MarTech Landscape: What’s the difference between a data warehouse and a data lake?
For marketers, the difference is more than just the choice of metaphors.
It might seem odd to ask a marketer if they’d like their data in something described metaphorically as a building or a body of water.
In this article, part of our MarTech Landscape Series, we look at the characteristics of these two types of massive data storage.
Digital marketers are increasingly working with big data, the huge amounts of raw information pouring from social media, contact centers, online behavioral tracking and other sources. And two of the most common kinds of storage for large amounts of data are “data warehouses” and “data lakes.”
While marketers obviously involve IT in storage decisions, it’s helpful to understand the capabilities and costs of your systems by understanding the data storage employed.
A data warehouse provides storage for data that is typically structured for databases as it enters, and the data often comes from operational systems — transactions, customer records, human resources, customer relationship management systems, enterprise resource planning systems and so on. The data is usually sifted and prepared carefully before stored in a warehouse, which is often the preferred mechanism if the information is legally binding and needs to be traceable.
A warehouse can store unstructured data like body cam footage from police officers, said James D’Arezzo, CEO of storage performance provider Condusiv Technologis. Even though that kind of data is not typically structured for a database, it can enter as a list of files. But, like the physical structures they are named after, data warehouses are designed primarily for storing data that is properly sorted, filtered and packaged when it enters.
As the names imply, data lakes are more amorphous than warehouses. They store all kinds of data from any sources, including video feeds, audio streams, facial recognition data, social media posts, and the like.
Lakes sometimes use artificial intelligence to characterize the inflowing data, such as naming it, but the formatting, processing and management of the data is usually undertaken when it is exported for a given need, not before it is stored. While warehouses are typically much more discriminating in what kinds of data they allow in, lakes accept virtually everything.
Although lakes aren’t necessarily faster for accepting or processing data, D’Arezzo told me, their data managers don’t have to create structures and incoming criteria to accept the data. For a marketer, he added, lakes mean a greater depth and breadth of data sources than in a warehouse.
Why this matters to marketers
Data management systems can employ both warehouses and lakes, or they might focus on one type or another.

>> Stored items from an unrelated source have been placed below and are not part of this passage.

Crystal & Functional & Work of separation without relaxation [J m-2] \\
\hline
monolayer Sb$_2$Te$_3$ in contact with Pt$_3$Sn(111) & ML-r2SCAN+rVV10 & 1.30 \\
monolayer phosphorene on MoSi2(110) & ML-r2SCAN+rVV10 & 1.70 \\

Predictions of a model fitted to DFT for possibly hypothetical materials (not first-principles results).

a-Al0.88Ti0.07Hf0.05O1.56 by ML-r2SCAN+rVV10 (remark: a learned potential made the glass) → formation energy relative to the pure elements -3.26 eV atom⁻¹
tetragonal BeGaSiP3 in I-42d, at 300 K by ML-r2SCAN+rVV10 → isotopically pure lattice thermal conductivity 61 W/m-K
Ba0.5Sr0.5TiO3/KNbO3 on Ba0.5Pb0.5TiO3(001) by an ML model of a dielectric-dependent hybrid + SOC (remark: this method failed a lab check) → barrier height for electrons going from Ba0.5Sr0.5TiO3 to KNbO3 -0.55 eV
monoclinic Ba2B4Se13 in P2_1/c, Sb on the Se site, in the growth that favours it most by ML-r2SCAN with HSE06 band edges (remark: further charges may be stable) → ΔH_f (E_F = E_VBM + E_g/2) 1.69 eV
tetragonal Sr2RhCu2 intermetallic in P-4m2, (001) facet by ML-r²SCAN → workfunction 2.35 eV
amorphous Ge6Al8Se86 by ML-HSE (remark: a learned potential made the glass) → predicted band gap excluding tail states 2.16 eV
Mg3Al on amorphous ZrO2 with 4.5 O/nm² between them by ML-r²SCAN (remark: a learned potential made the glass) → work of separation with slabs frozen at the interface geometry 3.43 J m-2
tetragonal Ni5InBi intermetallic in P4/mmm by ML-r²SCAN → bare plasma frequency ω_pl 3.31 eV
ZrTi on a-HfO2 by ML-r²SCAN (remark: a learned potential made the glass) → work of separation with slabs frozen at the interface geometry 4.01 J m-2
monoclinic Ba4AlFe2BO10 in P2_1/m by ML-r2SCAN+U → CBM effective mass 21.6 m_e
rhombohedral lithium strontium chromium nitride Li3SrCrN3 in R-3 by ML-r²SCAN → electronic contribution to the dielectric constant 6.66
Si/Ge0.125Si0.875, strained to Si0.71875Ge0.28125 (001) by ML-HSE06 + SOC (remark: this method failed a lab check) → barrier height for holes going from Si to Si0.875Ge0.125 -0.06 eV
trigonal YGa8 intermetallic in P-31m by ML-r²SCAN → bare plasma frequency ω_pl 6.40 eV
amorphous Ta60Y31Al9 oxynitride with 19% N by ML-r2SCAN+rVV10 (remark: a learned potential made the glass) → ρ 7.26 g/cm^3
BiH3 in P63/m by ML-r2SCAN and r2SCAN+rVV10 → electronic contribution to the dielectric constant 5.03
hexagonal CoBi7Rh4 intermetallic in P6_3/mmc by ML-GGA-PBEsol → ρ(300 K) 42.6 uOhm cm
tetragonal thulium nickel phosphide TmNi2P2 in I4/mmm, (210) facet by ML-r²SCAN → surface energy 1.21 J m-2
tetragonal CaLa9Mg2Zn5Cu3 in I4mm by ML-r²SCAN → shear modulus 22.0 GPa
orthorhombic Cr5Rh6Pd intermetallic in Immm by ML-r²SCAN → ρ(300 K) 35.3 uOhm cm
Au (111)/Bi2O2Se (101) interface, fit 2 by ML-r2SCAN+rVV10 with HSE06 band edges (remark: this method failed a lab check) → E_c − E_F at the interface 0.06 eV
amorphous Zn63Se31Si6 oxide by ML-r²SCAN (remark: a learned potential made the glass) → ε(0) 10.8
monoclinic sodium thulium chromium selenide Na3Tm2CrSe6 in C2/m, Cr-on-Tm antisite defect, in the growth that favours it most by ML-r2SCAN+rVV10 with HSE06 band edges (remark: further charges may be stable) → ΔH_f (E_F = E_VBM + E_g/2) 0.08 eV
amorphous Bi68Zr26Te6 oxide by ML-r2SCAN with HSE06's shift (remark: a learned potential made the glass; this method failed a lab check) → predicted Tauc gap 3.31 eV
Hg0.0625Zn0.9375S0.1875Te0.8125/Mg0.6875Hg0.3125Se, strained to Zn0.125Cd0.875Se (001) by ML-HSE06 + SOC (remark: this method failed a lab check) → barrier height for electrons going from Hg0.0625Zn0.9375S0.1875Te0.8125 to Hg0.3125Mg0.6875Se -0.71 eV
Output of a DFT surrogate for real and hypothetical materials.

BaO3Si (P2_1/c, #14), (11-2) facet
functional: ML-r2SCAN+rVV10
surface energy per unit area: 0.87 J/m2

Li5Ni4FeTi2O12 (C2), (021) surface
functional: ML-DFT (r2SCAN)
surface energy per unit area: 1.10 J/m2

K2NpZr2S6 (C2/m), (31-2) surface
functional: ML-DFT (r2SCAN)
surface energy per unit area: 0.40 J/m2

S4Sc6Se3 (P6_3mc, #186), (11-20) facet
functional: ML-r2SCAN+rVV10
surface energy per unit area: 1.04 J/m2

BaIr4La8 (C2/m, #12), (112) facet
functional: ML-DFT (r2SCAN)
surface energy per unit area: 0.57 J/m2

GeO16P4Sn3 (P2_1, #4), (100) facet
functional: ML-DFT (r2SCAN)
surface energy per unit area: 0.43 J/m2

InPdZn (Cmcm, #63), (110) facet
functional: ML-DFT (r2SCAN)
surface energy per unit area: 0.99 J/m2

IrRh4Sc5 (P4/mmm, #123), (112) facet
functional: ML-DFT (r2SCAN)
surface energy per unit area: 1.93 J/m2

Ga2In3O9Y (R-3, #148), (01-12) facet
functional: ML-DFT (r2SCAN)
surface energy per unit area: 1.16 J/m2

Mg3N3W (Cmcm, #63), (001) facet
functional: ML-DFT (r2SCAN)
surface energy per unit area: 1.06 J/m2

CaRhY2 (Pnma, #62), (011) facet
functional: ML-DFT (r2SCAN)
surface energy per unit area: 0.85 J/m2

Ag2Ba5O14TeV2 (R-3m, #166), (11-20) facet
functional: ML-DFT (r2SCAN)
surface energy per unit area: 0.62 J/m2

Mg12Cd4Te15Se (R3m), (11-23) surface
functional: ML-DFT (r2SCAN)
surface energy per unit area: 0.47 J/m2

InSSc2 (R-3m, #166), (0001) facet
functional: ML-r2SCAN+rVV10
surface energy per unit area: 1.47 J/m2

FrNa2Se4Ta (I-42m, #121), (310) facet
functional: ML-r2SCAN+rVV10
surface energy per unit area: 0.32 J/m2

clinopyroxene Ge2InNaO6, (100) facet
functional: ML-DFT (r2SCAN)
surface energy per unit area: 1.02 J/m2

| Crystal | Space group | Method | Remark | Highest Γ-point phonon frequency [cm^-1] |
|---|---|---|---|---|
| SrLu₂O₄ | Pnma, orthorhombic | ML-r2SCAN meta-GGA | without LO-TO splitting | 624 |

Neural-network predictions.

ML-r2SCAN run on orthorhombic Ca1 Ce1 Ni1 [Pnma] finished: elastic tensor component C44 = 19.4 GPa
ML-r2SCAN run on Zr3CoNiPtZn3 [P-6] finished: elastic tensor component C44 = 74.1 GPa
ML-r2SCAN run on LaAg5F8 [I-4m2] finished: elastic tensor component C44 = 5.8 GPa
ML-r2SCAN run on orthorhombic H2 O7 S2 [Pnma] finished: elastic tensor component C44 = 9.6 GPa
ML-r2SCAN run on orthorhombic Ag1 Mn5 [Cmmm] finished: elastic tensor component C44 = 77.4 GPa
ML-r2SCAN run on monoclinic Pd1 Rh1 Sr8 Zn2 [P2/m] finished: elastic tensor component C44 = 11.3 GPa
ML-r2SCAN run on cubic Ca2 H1 Pd6 [Fm-3m] finished: elastic tensor component C44 = 41.9 GPa
ML-r2SCAN run on Ba2CuAl [R3m] finished: elastic tensor component C44 = 1.0 GPa
ML-r2SCAN run on hexagonal Ag1 Mo1 Nb1 O6 [P6122] finished: elastic tensor component C44 = 11.9 GPa
ML-r2SCAN run on tetragonal Ag4 P2 Sr1 [I4/mmm] finished: elastic tensor component C44 = 22.3 GPa
ML-r2SCAN run on monoclinic Ga2 Ni1 Pd8 [C2/m] finished: elastic tensor component C44 = 64.7 GPa
ML-r2SCAN run on tetragonal Al1 As2 Cu2 Ge1 Zr2 [P-4m2] finished: elastic tensor component C44 = 76.9 GPa
ML-r2SCAN run on monoclinic Ag5 Au4 Pt2 [P2/m] finished: elastic tensor component C44 = 38.2 GPa
ML-r2SCAN run on tetragonal Hg1 Sc3 Si4 Sr2 [P-4m2] finished: elastic tensor component C44 = 42.3 GPa
ML-r2SCAN+rVV10 run on monoclinic Cs2 Hf1 Te4 Zn1 [C2/c] finished: elastic tensor component C44 = 4.3 GPa
ML-r2SCAN+rVV10 run on orthorhombic Ba3 Sb2 [Pnma] finished: elastic tensor component C44 = 16.6 GPa
ML-r2SCAN run on tetragonal Er4 Ga12 Pd1 [P4mm] finished: elastic tensor component C44 = 51.2 GPa
ML-r2SCAN+rVV10 run on triclinic Cl3 Cu1 H5 N1 O5 [P-1] finished: elastic tensor component C44 = 9.4 GPa
ML-r2SCAN run on Y2Pt2SbAs [P3m1] finished: elastic tensor component C44 = 44.1 GPa
ML-r2SCAN run on hexagonal As7 Ni12 Tm2 [P-6] finished: elastic tensor component C44 = 52.9 GPa
ML-r2SCAN run on ScGeTaO6 [P42nm] finished: elastic tensor component C44 = 112.9 GPa
ML-r2SCAN run on rhombohedral Cu1 F2 Pd2 Sn2 [R3m] finished: elastic tensor component C44 = 11.5 GPa
ML-r2SCAN+rVV10 run on monoclinic Mn2 S3 V1 [P21/m] finished: elastic tensor component C44 = 22.0 GPa
ML-r2SCAN run on orthorhombic Co1 Er1 Sn2 [Cmcm] finished: elastic tensor component C44 = 43.1 GPa
ML-r2SCAN run on hexagonal Ca2 Ho2 Si5 Zn3 [P-6m2] finished: elastic tensor component C44 = 50.4 GPa
ML-r2SCAN run on hexagonal C1 Ga1 Hf2 [P63/mmc] finished: elastic tensor component C44 = 103.7 GPa
ML-r2SCAN+U run on orthorhombic Hf1 Mn1 O4 Y1 [Pnma] finished: elastic tensor component C44 = 67.6 GPa
ML-r2SCAN run on NdZnIn [P63/mmc] finished: elastic tensor component C44 = 54.0 GPa
ML-r2SCAN run on Ru3Mn [P63/mmc] finished: elastic tensor component C44 = 127.2 GPa
ML-r2SCAN and HSE06 run on Al2Be2SiO7 [P-421m] finished: elastic tensor component C44 = 121.9 GPa
ML-r2SCAN run on ScIr2Te6 [C2/m] finished: elastic tensor component C44 = 35.5 GPa
ML-r2SCAN+rVV10 run on rhombohedral S1 Sb4 Se9 Ti1 [R3m] finished: elastic tensor component C44 = 7.7 GPa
Compound & Space group & Functional & Width of the energy range where the principal components of Re ε differ in sign [eV] \\
\hline
orthorhombic Pd$_{8}$Ba$_{2}$As & Amm2 & ML-DFT (r2SCAN) & 0.000 \\
tetragonal CuIr$_{3}$Y$_{2}$Si$_{4}$ & P$\bar{4}$m2 & ML-DFT (r2SCAN) & 0.000 \\
Y3AgAl3Ge2 & P-62m & ML-DFT (r2SCAN) & 0.000 \\
tetragonal Sn$_{3}$Pd$_{4}$ScSr$_{2}$ & P$\bar{4}$m2 & ML-DFT (r2SCAN) & 0.000 \\
orthorhombic GaAu$_{2}$Ba & Pnma & ML-DFT (r2SCAN) & 0.000 \\
triclinic WNb$_{2}$Hf$_{2}$Ti$_{4}$ & P$\bar{1}$ & ML-DFT (r2SCAN) & 0.000 \\
orthorhombic Sn$_{2}$UHf$_{3}$N$_{4}$ & Pmma & ML-DFT (r2SCAN) & 0.184 \\
tetragonal Sn$_{3}$Ir$_{4}$Y$_{2}$As & P$\bar{4}$m2 & ML-DFT (r2SCAN) & 0.000 \\
La2AlGa7 & P-4m2 & ML-DFT (r2SCAN) & 0.000 \\
monoclinic GaPd$_{3}$Sc$_{3}$ & Pm & ML-DFT (r2SCAN) & 0.000 \\
orthorhombic TiTaB$_{3}$ & Cmcm & ML-DFT (r2SCAN) & 0.000 \\
orthorhombic Ga$_{4}$Ge & Imma & ML-DFT (r2SCAN) & 0.000 \\
monoclinic CrVHf$_{5}$N$_{7}$ & C2/m & ML-DFT (r2SCAN) & 0.000 \\
orthorhombic Ga$_{2}$CoU & Cmcm & ML-DFT (r2SCAN) & 0.000 \\
monoclinic Mg$_{4}$Ca$_{3}$Si$_{4}$ & C2/m & ML-DFT (r2SCAN) & 0.010 \\
tetragonal Y$_{5}$TeAsS$_{4}$ & I4$_{1}$/amd & ML-DFT (r2SCAN) & 0.001 \\
Ba2IrRh3Sn4 & P-4m2 & ML-DFT (r2SCAN) & 0.000 \\
rhombohedral AuPd$_{2}$Sc$_{4}$ & R$\bar{3}$m & ML-DFT (r2SCAN) & 0.000 \\
monoclinic Ga$_{2}$IrHg$_{2}$ & C2/c & ML-DFT (r2SCAN) & 0.000 \\
MgIr4Rh5 & P4/mmm & ML-DFT (r2SCAN) & 0.000 \\
rhombohedral RhIr$_{7}$Ti$_{2}$Zr$_{2}$Mg$_{4}$ & R3m & ML-DFT (r2SCAN) & 0.000 \\
tetragonal Ga$_{9}$Sc$_{2}$Zr & P4/mmm & ML-DFT (r2SCAN) & 0.000 \\
monoclinic Ba$_{4}$Ge$_{2}$Bi$_{5}$ & P2/m & ML-r²SCAN+rVV10 & 0.000 \\
CaLa3Hg4Pd3Au & Pm & ML-DFT (r2SCAN) & 0.000 \\
orthorhombic W$_{14}$VTc & Cmmm & ML-DFT (r2SCAN) & 0.000 \\
monoclinic GaNi$_{2}$Sr$_{8}$ & C2/m & ML-DFT (r2SCAN) & 0.000 \\
tetragonal Bi$_{3}$Pd$_{12}$V & P4/mmm & ML-DFT (r2SCAN) & 0.000 \\
orthorhombic Mg$_{2}$ZrY$_{2}$ & Immm & ML-DFT (r2SCAN) & 0.000 \\
tetragonal ScSr$_{2}$O$_{4}$ & I4/mmm & ML-DFT (r2SCAN) & 0.257 \\
BaPdGeSi2 & I4mm & ML-DFT (r2SCAN) & 0.000 \\
trigonal In$_{3}$Pd$_{4}$Sc$_{2}$ & P$\bar{3}$m1 & ML-DFT (r2SCAN) & 0.000 \\
CaLaCo2Ge4 & Amm2 & ML-DFT (r2SCAN) & 0.000 \\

D’Arezzo recommends that marketers understand the kind of storage where their data lives, the analytical tools available, the integration with systems that can act on the data, costs, any performance issues, and whether the storage resides on the company’s physical premises, in the public cloud, in the company’s private cloud, or in some combination.
In terms of costs, data preparation before storage for a warehouse can be expensive and time-consuming, and warehouses traditionally have stored their huge amounts of data on cheap but slow magnetic tape, while lakes often use commodity drives.
D’Arezzo also notes that, sometimes, marketers don’t actually know what they want to do with the data before it is stored, so it might be limiting or difficult to prepare it for an unknown purpose. Facial recognition data, social posts or data from Internet of Things devices, he said, can fall into that category, in which it might be better to store first and decide later.
Warehouse vendors include IBM, Google, Microsoft, Teradata, SAP, while some lake vendors are AWS, Microsoft, Informatica, and Teradata.